Dr Brenda Boardman reflects on the world's energy situation, climate change and the growing problem of fuel poverty. She gives practical advice on how this affects building or renovating a property.
Interview with Dr Brenda Boardman
Dr Boardman talks about her career and how she came to work in the Environmental Change Institute of the University of Oxford. She started her first degree at the age 30 and became a graduate of The Open University, after which she did a doctorate at SPRU (Science and Technology Policy Research) at the University of Sussex. This doctorate was then published as a book called Fuel Poverty: From Cold Homes to Affordable Warmth.
Brussels Legislation Has a Positive Impact on the UK
Despite what politicians say, a great deal of the UK's environmental legislation starts in Brussels. Dr Boardman believes that when it comes to environmental issues and energy-efficiency, the UK would not be as good as it is without this European direction.
Acknowledging Fuel Poverty Took Time
Under Margaret Thatcher's Conservative government there was a reluctance to accept that fuel poverty was even an issue. It was only when the Labour government was elected in 1997 that the problem was finally acknowledged.
Fuel Poverty is Not Sensibly Solved by Increasing Income
There is a difference between fuel poverty and poverty. When you use energy you actually have to have a piece of capital equipment (for example a light bulb, a TV, a house etc.) to turn that energy into the service you want. The role of capital equipment and expenditure on capital equipment in fuel poverty is crucial for differentiating it between ordinary poverty and fuel poverty. You can cure poverty by giving people more income, you cannot sensibly cure fuel poverty by doing the same thing because it just recurs and recurs and recurs. A one-off big capital investment in energy-efficiency could take somebody out of fuel poverty.
We Must Focus on Climate Change and Fuel Poverty Together
Dr Boardman says that there was initially a debate as to where the focus should be, climate change or fuel poverty. It soon became clear that we must treat them as a whole. She stresses that there are some real problems if you don't bring them together.

- - - -

▶ **What you are asked to do**
Using the interview page on Dr Brenda Boardman, answer these questions briefly.
(a) What is the title of the book that her doctorate was published as?
(b) In what year was the Labour government elected?
(c) What kind of one-off investment could take somebody out of fuel poverty?

- - - -

| Formula | Space group | Functional | Remark | Net magnetic moment [μB per atom] |
|---|---|---|---|---|
| NaSiSe2 | P2/c | r²SCAN | - | 0.00 |
| BaCu9Al4 | Ima2 | r²SCAN | - | 0.00 |
| rhombohedral Ga₂In₃RbO₈ | R3̄m | r²SCAN | - | 0.00 |
| monoclinic Na₂₃InC₁₂N₂₄ | Cm | r²SCAN | - | 0.00 |
| Tc3Si | C2/m | r²SCAN | - | 0.00 |
| monoclinic Al₂H₆B₃C₃P₅O₂₀ | Cc | HSE | - | 0.00 |
| trigonal Pd₁₃Ir₃Sb₁₆ | P3̄m1 | r²SCAN | - | 0.00 |
| rhombohedral Pt₆La₄CaNaAs₆ | R3̄ | r²SCAN | - | 0.00 |
| Cu12Hg5BeIn12S30 | Cm | r2SCANh | - | 0.00 |
| Cu15Si4 | I-43d | r²SCAN | - | 0.00 |
| hexagonal Sn₂Hf₅B₈ | P6̄m2 | GGA-PBEsol | - | 0.00 |
| trigonal Tm₈C₃S₆ | P3̄1m | r²SCAN | 4f moments left out | 0.00 |
| Ba4Ti2O7(O2) | Pmma | r2SCAN+rVV10 | - | 0.00 |
| tetragonal ReMgYN₄ | P4₁22 | HSEsol | - | 0.00 |
| cubic Ti₈Ra₇O₂₄ | Pm3̄m | r2SCAN+rVV10 | the magnetic order is undecided | 0.05 |
| tetragonal Hf₅Te₄ | I4/m | GGA-PBEsol | - | 0.00 |
| trigonal Zr₅Sc₅N₄ | P3̄m1 | GGA-PBEsol | - | 0.00 |
| rhombohedral Pd₂SbTe₆ | R3̄ | r2SCAN+rVV10 | - | 0.00 |
| trigonal potassium bismuthate | P3̄1c | HSE | - | 0.00 |
| orthorhombic Ir₂K₆O₉ | Cmcm | r²SCAN | - | 0.00 |
| tetragonal NdLiCl₄ | I4₁/a | r2SCAN+rVV10 | 4f moments left out | 0.00 |
| monoclinic IrZr₅Te₃ | C2/m | r²SCAN | - | 0.00 |
| trigonal In₂Tl₂Ca₂N | P3̄m1 | r²SCAN | - | 0.00 |
| AgI | P-3m1 | HSE06+D3 | - | 0.00 |
| trigonal Pt₂Li | P3̄m1 | r2SCAN+rVV10 | - | 0.00 |
| trigonal YGeTe | P3̄m1 | r2SCAN+D4 | - | 0.00 |
| Mg3Ni5Pt | R-3m | r²SCAN | - | 0.20 |
| trigonal Ta₂Hg₅Te₂S₂ | P3̄m1 | r²SCAN | the magnetic order is undecided | 0.13 |
| tetragonal GaIn₂LaN₄ | I4̄2m | r²SCAN | - | 0.00 |
| Si2OSe3 | P-4n2 | r²SCAN | - | 0.00 |
| tetragonal In₅CuTe₈ | P4̄2m | r2SCAN+rVV10 | - | 0.00 |
| KBaScWO6 | P4/nmm | r²SCAN | - | 0.00 |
Computed values

- rutile cell of 16 TiO₂ formula units with 2 Ti replaced with Al and 1 O atom removed, (101) film, biaxial strain ε = -1%, minimum-energy configuration among those sampled, P1, ideal rutile coordinate system: PBEsol (remark: not checked against measurements; the rutile cell can't hold a distortion that may lower it; for one orientation of the dopants; undoped rutile TiO2 comes out much too soft; includes local shifts around the defects) average a-axis polar displacement of titanium atoms 0.036 Å, site-averaged Ti polar displacement δ_b 0.035 Å, polar displacement parallel to c averaged over titanium sites 0.011 Å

DFT results

Y3Ni2Zn3 (P-62m) was studied in r2SCAN meta-GGA, where its density equals 6.187 g cm⁻³, its mean nearest-neighbour (NN) spacing equals 2.757 Å, its unit cell dimension a equals 6.964 Å, its c-axis length equals 3.708 Å and its average Zn-site bond length (10 nearest neighbors) equals 2.968 Å.
MnPtPdNi5 (P4/mmm) was studied in DFT (PBEsol), where its density equals 11.43 g cm⁻³, its mean nearest-neighbour (NN) spacing equals 2.496 Å, its unit cell dimension a equals 3.676 Å, its c-axis length equals 6.984 Å and its average Mn-site bond length (12 nearest neighbors) equals 2.508 Å.
TaV4Mo (Cmmm) was studied in r2SCAN meta-GGA, where its density equals 9.164 g cm⁻³, its mean nearest-neighbour (NN) spacing equals 2.556 Å, its unit cell dimension a equals 4.386 Å, its b lattice parameter equals 12.89 Å, its c-axis length equals 3.082 Å and its average Ta-site bond length (14 nearest neighbors) equals 2.880 Å.
LiTaI6 (C2/m) was studied in HSE06+D3, where its density equals 5.125 g cm⁻³, its mean nearest-neighbour (NN) spacing equals 2.751 Å, its unit cell dimension a equals 7.304 Å, its b lattice parameter equals 12.64 Å, its c-axis length equals 7.263 Å and its cell angle beta (conventional cell) equals 113.4 °.
Within DFT (PBEsol), LiAgPb2S3 (Cm) is found to have a density of 6.504 g cm⁻³, a mean nearest-neighbour (NN) spacing of 2.523 Å, a unit cell dimension a of 13.03 Å, a b lattice parameter of 4.169 Å, a c-axis length of 6.634 Å and a cell angle beta (conventional cell) of 117.6 °.
Within r2SCAN+rVV10, ZrSnPtS6 (P-31c) is found to have a density of 4.947 g cm⁻³, a mean nearest-neighbour (NN) spacing of 2.447 Å, a unit cell dimension a of 6.227 Å, a c-axis length of 11.94 Å and an average Zr-site bond length (6 nearest neighbors) of 2.587 Å.
Sc3Ni2Ag3 (P-62m) was studied in r2SCAN meta-GGA, where its density equals 6.916 g cm⁻³, its mean nearest-neighbour (NN) spacing equals 2.701 Å, its unit cell dimension a equals 7.060 Å, its c-axis length equals 3.203 Å and its average Ni-site bond length (9 nearest neighbors) equals 2.695 Å.
Within DFT (PBEsol), AgIn2LaBi2 (P-3m1) is found to have a density of 9.255 g cm⁻³, a mean nearest-neighbour (NN) spacing of 3.161 Å, a unit cell dimension a of 5.221 Å, a c-axis length of 6.797 Å and an average In-site bond length (7 nearest neighbors) of 3.214 Å.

Calculated properties

| compound | space group | system | functional | remark | result |
|---|---|---|---|---|---|
| wurtzite ZnO | - | zinc self-interstitial (Zn$_{i}$), charge state +2 | r2SCAN | such values missed their lab check, which had only other elements | initial-state Zn 2p binding-energy shift from the perfect crystal (one atom 0.0 Å from the defect's centre) 2.28 eV; initial-state Zn 2p binding-energy shift from the perfect crystal (mean over 3 atoms 2.4 Å from the defect's centre) 1.71 eV; initial-state Zn 2p binding-energy shift from the perfect crystal (mean over 3 atoms 2.7 Å from the defect's centre) 1.22 eV; initial-state Zn 2p binding-energy shift from the perfect crystal (mean over 3 atoms 3.8 Å from the defect's centre) 0.78 eV |
| InGaZnO$_{4}$ | No. 10 | silicon-for-gallium substitution adjacent to a zinc-on-gallium antisite (SiGa–ZnGa), Ga/Zn row ordering, q = 0 | r2SCAN | such values missed their lab check, which had only other elements | initial-state Zn 2p binding-energy shift from the perfect crystal (one atom 1.6 Å from the defect's centre) -0.08 eV; initial-state Zn 2p binding-energy shift from the perfect crystal (one atom 2.8 Å from the defect's centre) 0.04 eV; initial-state Zn 2p binding-energy shift from the perfect crystal (one atom 2.9 Å from the defect's centre) -0.21 eV; initial-state Ga 2p binding-energy shift from the perfect crystal (one atom 3.6 Å from the defect's centre) -0.20 eV; initial-state Zn 2p binding-energy shift from the perfect crystal (one atom 4.3 Å from the defect's centre, the lower in value of 2 sorts there) -0.27 eV; initial-state Zn 2p binding-energy shift from the perfect crystal (one atom 4.3 Å from the defect's centre, the higher in value of 2 sorts there) 0.28 eV |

| Compound | Symmetry | Theory | Effective mass of electrons [m_e] |
|---|---|---|---|
| C12H12CoN8O2 | P21/c | r²SCAN+rVV10 | 13.00 |
| Ca2SiB2O7 | P-421m | r2SCAN meta-GGA | 0.61 |
| C14H14Br2O2Se | P-1 | r²SCAN+rVV10 | 5.60 |
| Rb3Li2GaMo4O16 | I-42d | r2SCAN meta-GGA | 2.90 |
| cubic FeS2 | - | r2SCAN meta-GGA | 0.46 |
| AgSbF4 | I41md | r2SCAN meta-GGA | 1.50 |
| WO(P2O7) | Pnma | r²SCAN+rVV10 | 1.40 |
| CsAuF4 | Immm | r2SCAN meta-GGA | 3.80 |
| PbAc2CoO6 | P21/c | r²SCAN+U | 0.52 |
| Fr3MnF6 | I4/mmm | r²SCAN+U | 3.20 |
| Na10SrSi12 | I-43m | r2SCAN meta-GGA | 0.63 |
| Rb2Ag2SrBr6 | C2/m | r²SCAN+rVV10 | 0.41 |
| RbTaWO6 | Ima2 | r2SCAN meta-GGA | 2.00 |
| C4H14Al2N2O10P2 | P21/c | r²SCAN+rVV10 | 0.74 |
| PbGeO3 | R-3 | r2SCAN meta-GGA | 0.61 |
| Tl3Ce2NpSe6 | C2/m | r²SCAN+rVV10 | 13.00 |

[r²SCAN+rVV10] Y,Gd-codoped polar orthorhombic (Pca2_1) HfO₂ with Y on 3.12% and Gd on 3.12% of the cation sites and compensating vacancies on 1.56% of the O sites, fully relaxed (zero stress), one Hf₃₀YGdO₆₃ SQS realization, single ferroelectric domain, Voigt axes 1 ∥ long lattice vector and 3 ∥ P counted from fluorite (remark: not checked against measurements): piezoelectric constant e33 = -1.41 C/m², piezoelectric constant e31 = -1.39 C/m², piezoelectric constant e32 = -1.45 C/m², piezoelectric constant e15 = -0.20 C/m², piezoelectric constant e24 = 0.59 C/m²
Calculated properties

Q: What does r2SCAN give for rhombohedral YScS2 [R-3m]?
A: The magnetic moment is 0.00 μB per atom.

Q: What does r2SCAN+U give for La2CoGaO6 [R-3] (no spin)?
A: The bulk modulus is 195 GPa.

Q: What does PBEsol give for hexagonal SrNi2Ge [P6_3/mmc]?
A: The phonon-limited resistivity at 300 K is 11.2 μΩ cm.

Q: What does HSE06 give for orthorhombic BaCuSbSe3 [Cmcm]?
A: The magnetic moment is 0.00 μB per atom.

Q: What does DD-r2SCANH with spin-orbit coupling give for tetragonal CaHg2F4 [I4/mmm]?
A: The calculated band gap is 3.25 eV.

Q: What does r2SCAN give for hexagonal NaSnN [P6_3mc]?
A: The static dielectric constant is 12.4.

Task: estimate the r2SCAN result for cubic FeTe2 [Pa-3].
Answer: formation energy -0.04 eV per atom
Measurements on FeTe2 (Pnnm) find a formation enthalpy of -17.2 kcal/mol (298 K).

Task: estimate the r2SCAN+rVV10 result for K2LuF5 [Cmcm].
Answer: static dielectric constant 6.2

Task: estimate the r2SCAN result for hexagonal Pt2InSb [P-6m2].
Answer: formation energy -0.57 eV per atom

Q: What does r2SCAN, averaged at 300 K give for BiBO3 [Cc]?
A: The mean hole mass is 2.18 mₑ.

Q: What does DD-r2SCANH with spin-orbit coupling give for monoclinic RbMo2SbO8 [C2/c]?
A: The calculated band gap is 2.77 eV.

Q: What does PBEsol give for Pd2AgH [P-3m1]?
A: The volume is 12.0 Å³ per atom.

Q: What does a learned potential, quasi-harmonic to first order, on a structure that the potential relaxed and DFT didn't give for Zr2CSb [P63/mmc]?
A: The thermal expansion along c at 300 K by a learned potential is 9.9 10⁻⁶/K.

Task: estimate the r2SCAN with the coupling to phonons result for trigonal CuBe4 [P-3m1].
Answer: Sommerfeld coefficient γ in r2SCAN 2.64 mJ/(mol K²)

Q: What does r2SCAN+rVV10 with independent particles and HSE06's gap, where absorption reaches 1 per μm give for trigonal W4P4Se5S6 [P3] (remark: by direct transitions alone, 0.20 eV above the indirect gap)?
A: The photon energy at which absorption reaches 1 per μm is 2.21 eV.

Task: estimate the r2SCAN result for rhombohedral Pt3CuAs8 [R-3].
Answer: volume 18.0 Å³ per atom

Formula	Symmetry	Case	expt.	Theory	Result
Sc₅Pb₃	P6₃/mcm	-	volume = 23.90 Å³/atom (diffraction)	vdW-DF-cx	average volume per atom 24 Å^3/atom
stannite copper cobalt tin sulfide	-	on the r2SCAN structure	-	LAK	computed VBM–CBM gap 0.9 eV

DFT results

According to PBE, Ge1 Hf2 (I4/mcm, no. 140) ((001) biaxial strain, ε = +2%) has a strain along the (001) plane normal of -1.298 %.

According to r2SCAN, Cu2 Se4 Sn1 Zn1 (I-42m, no. 121) ((001) biaxial strain, ε = -1.2%) has a strain along the (001) plane normal of 1.480 %.

At the PBE level, Al4 As1 P3 (P-4m2, no. 115) ((001) biaxial strain, ε = +1.5%) shows a strain along the (001) plane normal of -1.482 %.

At the PBEsol level, La3Sc3Tl2C2 (P-4m2) (-1.5% biaxial strain in the (001) plane) shows a strain along the (001) plane normal of 0.866 %.

According to PBE, Hf1 Nb2 O8 Zr1 (P-4m2, no. 115) ((001) biaxial strain, ε = +1.5%) has a strain along the (001) plane normal of -0.687 %.

At the PBE level, Mn1 Zn3 (P4/mmm, no. 123) ((001) biaxial strain, ε = +1.6%) shows a strain along the (001) plane normal of -1.704 %.

According to PBEsol, Ag1 Nb1 (P4/mmm, no. 123) ((001) biaxial strain, ε = +1.5%) has a strain along the (001) plane normal of -1.981 %.

According to PBE, rutile TiO2 (P42/mnm, no. 136) ((001) biaxial strain, ε = +1.5%) has a strain along the (001) plane normal of -0.861 %.

At the PBEsol level, Ag2 Mn1 S4 Sn1 (I-42m, no. 121) ((001) biaxial strain, ε = +1%) shows a strain along the (001) plane normal of -1.446 %.

At the PBEsol level, Ba1 Cu1 O5 Ru1 Y1 (P4mm, no. 99) ((001) biaxial strain, ε = -0.8%) shows a strain along the (001) plane normal of 0.841 %.

According to PBE, Ag2 Al3 Ni1 (P4/mmm, no. 123) ((001) biaxial strain, ε = -1.5%) has a strain along the (001) plane normal of 2.961 %.

According to PBEsol, Ge2 Sb1 Sc1 Te2 (P4mm, no. 99) ((001) biaxial strain, ε = +0.5%) has a strain along the (001) plane normal of -0.439 %.

At the PBE level, alpha-cristobalite GeO2 (P41212, no. 92) ((001) biaxial strain, ε = +1%) shows a strain along the (001) plane normal of -0.522 %.

At the PBEsol level, Cd1 Cl6 Cs2 Pb1 (P4/mmm, no. 123) ((001) biaxial strain, ε = -0.5%) shows a strain along the (001) plane normal of 0.209 %.

At the PBE level, cassiterite (SnO2) ((001) biaxial strain, ε = +1%) shows a strain along the (001) plane normal of -0.658 %.

According to r2SCAN, Mo1 O6 Re1 (P4/nmm, no. 129) ((001) biaxial strain, ε = -3%) has a strain along the (001) plane normal of 5.184 %.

- - - -

▶ **Finished exercise**
(a) Fuel Poverty: From Cold Homes to Affordable Warmth
(b) 1997
(c) A big capital investment in energy-efficiency